Members of an Islamic militia that controls most of southern Somalia battled for a clan-held checkpoint early Tuesday, killing five people before declaring victory, witnesses said.
The checkpoint connecting the capital, Mogadishu, to the Lower Shabelle region was manned by members of the Habar Gidir clan, who charged motorists a fee to pass. Three of the victims were civilians, said clan leader Abdi Kaibdid.
The Islamic militia seized control of the capital and much of southern Somalia from an alliance of secular warlords earlier this month. Washington, which accuses the militia of harboring Al Qaeda leaders responsible for deadly 1998 bombings at the U.S. embassies in Kenya and Tanzania, supported the warlords in an attempt to root out terrorists.
On Monday, the radical cleric who is the militia's new leader, Sheikh Hassan Dahir Aweys, said he envisions an Islamic state, a stand likely to reinforce U.S. fears the nation could become a haven for extremists. Aweys was on the U.S. terrorist watch list as a suspected collaborator with Al Qaeda.
Underlining the apparent tougher line, militia leaders said Monday that they will publicly stone to death four suspected rapists if they are convicted in Jowhar, 55 miles from Mogadishu.
"Somalia is a Muslim nation and its people are also Muslim, 100 percent. Therefore any government we agree on would be based on the holy Koran and the teachings of our Prophet Muhammad," Aweys told The Associated Press in a telephone interview, his first comments to the media since being named head of the Islamic militia Saturday.
Aweys' stance could put Somalia on a collision course with the United States and the United Nations. The previous militia leader, Sheikh Sharif Sheikh Ahmed, had been reaching out to the West and Somalia's largely powerless U.N.-backed interim government.
Aweys, 71, condemned Western-style democracy and said he was under no obligation to abide by the wishes of the West.
"It is not compulsory for us to hate what the Westerners hate," said the former military colonel, who spoke from his home in central Somalia.
"Our relationship with the U.S. administration will depend on how the U.S. treats us," he added. "If it treats us well, we will also treat them well. If it behaves badly, it will be responsible."
The U.S. government said it had no plans to engage with Aweys but adding it was not ready to conclude he wants to turn Somalia into a terrorist state.
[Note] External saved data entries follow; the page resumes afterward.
Calculated properties

formula; space group; case; method; remark; result
TiNbCo2Si4; P-4m2; -; DFT (LDA); doubtful: it includes the strain energy of another functional's geometry; ΔHf -0.49 eV per atom
AgAuNiSn; P3m1; -; DFT-PBEsol; -; volume per atom 17.0 A^3/atom
AgCu8; P-31m; -; OFR2; doubtful: it includes the strain energy of another functional's geometry; ΔHf 0.05 eV per atom
VPt; Pm-3m; -; MACE-MPA-0 (machine-learned potential); -; ΔHf -0.21 eV per atom
FePtCu2; I-4m2; -; DFT (LDA); -; "electronic DOS in a window of about ±0.2 eV centered on the Fermi energy 0.756 states/eV per atom; average band velocity magnitude at EF 2.980 10⁵ m/s; near-EF spin polarization -58.63 %; VRH shear modulus G 70.76 GPa; Hill-averaged Young's modulus 191.7 GPa; single-crystal elastic constant C11 268.9 GPa"
ZrTi2Se6; C2/m; (001) plane strained biaxially by +2%, remaining dimensions unchanged; r2SCAN+D3(BJ); doubtful: the gap is so narrow that the bands may be crossed or inverted; theoretical minimum vertical band gap 0.149 eV
TaPd; P4/mmm; -; DFT-PBEsol; -; ΘD (elastic) 317.9 K
Ca2Ir4ZnSn3; P-4m2; -; PET-OMAD-S (machine-learned potential); -; minimum optical phonon frequency ω_min at the Γ point (imaginary modes negative) 34.65 cm-1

We ran PBE on orthorhombic CuSCN (copper(I) thiocyanate) in Pbca, No. 61 and found that its lattice constant a is 6.710 angstrom, its cell length b is 11.026 angstrom and its c-axis lattice parameter is 7.270 angstrom. Measurements on it find a = 6.662, b = 10.994, c = 7.224 Å (diffraction, on the paper's own axes).

We ran SCAN on rock-salt CaS in Fm-3m and found that its V/N is 22.9 Å^3/atom. As measured, CaS (Fm-3m) has a volume of 23.03 Å³/atom (diffraction).

We ran PBE on chalcostibite CuSbS2 in Pnma and found that its static dielectric constant κ is 26.6. As measured, CuSbS2 (Pnma) has a static permittivity of 100 (295 K, at 10 GHz, along chain axis).

We ran LDA on δ-yttrium dihydride and found that its V/N is 11.2 Å^3/atom. In the lab, YH2 (Fm-3m) shows a volume of 11.71 Å³/atom (diffraction).

When monoclinic PbCu2O2 in C2/c, No. 15 is calculated with HSE06, corrected for spin-orbit coupling, the calculated energy gap is 1.72 eV. Measurements on it find a band gap of 1.7 eV (powder, optical measurement).

When pyrochlore neodymium zirconate is calculated with B3LYP (remark: 4f levels left out), the calculated Eg (direct) is 5.60 eV.

When tetradymite-type Sb2Te2Se in R-3m, No. 166 is calculated with revPBE+D3, the formation energy from the elements is -0.19 eV/atom.

We ran PBEsol on Na2IrO3 in C2/m and found that its m_spin(Ir) is 0.44 μ_B. Measurements on it find an ordered moment of 0.22 μB (single crystal, for Ir, single-crystal neutron diffraction).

Q: What does r2SCAN's bands fitted to HSE06's (with spin-orbit coupling) give for β-V2O5 (temperature: 900, bands: hse06, carriers: electrons, doping: 19)?
A: The HSE06 band gap of the underlying bands, including spin–orbit coupling is 2.89 eV.

Q: What does r2SCAN's bands fitted to HSE06's (with spin-orbit coupling) give for the barium cadmium lead phosphide BaCdPbP2 [R-3m] (temperature: 600, bands: hse06, carriers: holes, doping: 19)?
A: The HSE06 band gap of the underlying bands, including spin–orbit coupling is 0.37 eV.

Task: estimate the r2SCAN's bands fitted to HSE06's (with spin-orbit coupling) result for the lead tin telluride PbSn2Te3 [Cmc21] (temperature: 600, bands: hse06, carriers: holes, doping: 19).
Answer: HSE06 band gap of the underlying bands, including spin–orbit coupling 0.42 eV

Q: What does r2SCAN's bands fitted to HSE06's (with spin-orbit coupling) give for the bismuth rhodium selenide BiRhSe [Pbca] (temperature: 600, bands: hse06, carriers: electrons, doping: 19)?
A: The HSE06 band gap of the underlying bands, including spin–orbit coupling is 0.58 eV.

Q: What does r2SCAN's bands fitted to HSE06's (with spin-orbit coupling) give for chalcopyrite AgGaTe2 (temperature: 600, bands: hse06, carriers: holes, doping: 19)?
A: The HSE06 band gap of the underlying bands, including spin–orbit coupling is 1.00 eV.

Q: What does r2SCAN's bands fitted to HSE06's (with spin-orbit coupling) give for ordered Mg0.75Cd0.25Sb2 [C222] (temperature: 600, bands: hse06, carriers: holes, doping: 19)?
A: The HSE06 band gap of the underlying bands, including spin–orbit coupling is 1.22 eV.

Task: estimate the r2SCAN's bands fitted to HSE06's (with spin-orbit coupling) result for the cesium niobium molybdenum telluride CsNbMoTe4 [Pbcm] (temperature: 600, bands: hse06, carriers: holes, doping: 19).
Answer: HSE06 band gap of the underlying bands, including spin–orbit coupling 1.08 eV

Task: estimate the r2SCAN's bands fitted to HSE06's (with spin-orbit coupling) result for the bismuth indium telluride BiInTe [Pnma] (temperature: 600, bands: hse06, carriers: electrons, doping: 19).
Answer: HSE06 band gap of the underlying bands, including spin–orbit coupling 0.25 eV

Task: estimate the r2SCAN's bands fitted to HSE06's (with spin-orbit coupling) result for ordered Mg0.25Hg0.75As4 [P-1].
Answer: HSE06 band gap of the underlying bands, including spin–orbit coupling 0.78 eV

Task: estimate the r2SCAN's bands fitted to HSE06's (with spin-orbit coupling) result for the cesium indium antimonide CsInSb4 [Pnma] (temperature: 300, bands: hse06, carriers: electrons, doping: 19).
Answer: HSE06 band gap of the underlying bands, including spin–orbit coupling 0.60 eV

Task: estimate the r2SCAN's bands fitted to HSE06's (with spin-orbit coupling) result for BiCd2SbI4 [P2/m] (temperature: 600, bands: hse06, carriers: electrons, doping: 19).
Answer: HSE06 band gap of the underlying bands, including spin–orbit coupling 0.52 eV

Task: estimate the r2SCAN's bands fitted to HSE06's (with spin-orbit coupling) result for the barium tin sulfide BaSn5S6 [P21] (temperature: 600, bands: hse06, carriers: holes, doping: 19).
Answer: HSE06 band gap of the underlying bands, including spin–orbit coupling 1.69 eV

Q: What does r2SCAN's bands fitted to HSE06's (with spin-orbit coupling) give for Te5Se [P2/c] (temperature: 300, bands: hse06, carriers: holes, doping: 19)?
A: The HSE06 band gap of the underlying bands, including spin–orbit coupling is 1.08 eV.

Task: estimate the r2SCAN's bands fitted to HSE06's (with spin-orbit coupling) result for the palladium gallium telluride PdGa2Te4 [I4/m] (temperature: 600, bands: hse06, carriers: electrons, doping: 19).
Answer: HSE06 band gap of the underlying bands, including spin–orbit coupling 0.96 eV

State Department spokesman Sean McCormack said t he United States would wait to see if the militia shows a commitment to fight terrorism, makes an effort to meet the humanitarian needs of the Somali people and works with the interim government.
After the Sept. 11, 2001, attacks on New York and Washington, the United States put Aweys on a terrorist watch list because he and an Islamic group he founded — al-Itihaad — were believed to have had links to Usama bin Laden while bin Laden was living in Sudan in the early 1990s. U.S. officials have not elaborated on the alleged links.
Aweys went into hiding after the Sept. 11 attacks and didn't re-emerge until August 2005, when he helped found the Islamic militia, now known as the Somali Supreme Islamic Courts Council. He told the AP previously that al-Itihaad no longer existed and that he had no ties to Al Qaeda.